Arguments against deletion

  • Notability of articles is sometimes very subjective. For some, John Anderson the US presidential candidate might be a noted person; others who don't live in the United States might feel that John Anderson the Scottish scientist is more prominent.
  • First-time contributors tend to be disheartened if the article(s) that they have started are deleted without (in their opinion) a good reason. In their view, at least, the subject matter is noteworthy.
  • Instead of deleting the article altogether, it should be merged with another one (see Mergism).
  • Rather than deleting it, why not simply add to it?
  • Deleting a well-written, well-sourced article on the basis of notability can reduce the total information of Wikipedia.
  • It can be frustrating for a reader to come to Wikipedia for information and inside find that the relevant article existed at one point but has been deleted. This discourages both Wikipedia readership and authorship.

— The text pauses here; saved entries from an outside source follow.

# Predictions of a model fitted to DFT for possibly hypothetical materials

LiAcBe2H8 [P-3] | ML-r2SCAN | hole effective mass along c: 1.34 m0
Sc₄TiO₈ [C2/m] | ML-r2SCAN+SOC | r2SCAN-calculated gap including spin-orbit effects: 3.15 eV
Pr5Cu3Al2 [I213] | ML-r2SCAN | ħω of the lowest plasmon: 12.4 eV
Y₂AgSb₃ [Fmmm] | ML-r2SCAN | negative of the ratio of the real to the imaginary part of the permittivity at 633 nm: 0.02
KNdS2 [R-3m] | ML-r2SCAN | polaron-renormalised hole mass: 1.62 m0
Sr₂ZnMoO₆ [C2/m] | ML-r2SCAN shifted to the HSE06 gap | optical constant n at 589 nm: 2.29
GaTlTeS [P3m1] | ML-r2SCAN shifted to the HSE06 gap+SOC | direct-transition absorption coefficient α(589 nm): 9.8 per μm
cubic GaSb(111)A covered by cubic CaSe(100) | ML-r2SCAN+rVV10 | interface dipole: -1.07 eV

  • Deleting an article on the basis of notability both reduces Wikipedia to the level of traditional encyclopedias (which won't cover topics that Wikipedia will for various reasons, including notability), but also doesn't provide the oversight that a traditional encyclopedia has to justify it trimming articles. Part of the reason people use Wikipedia is that it is a vibrant source of obscure knowledge, especially about obscure topics that aren't covered in a more traditional encyclopedia. Other methods of ensuring quality, such as labeling a page "In Need of Editing and Sources", are more than enough to correct problems.
  • Search, categorization, and other technical measures for organization can diminish the difficulty in finding information even when there are many articles about insignificant subjects.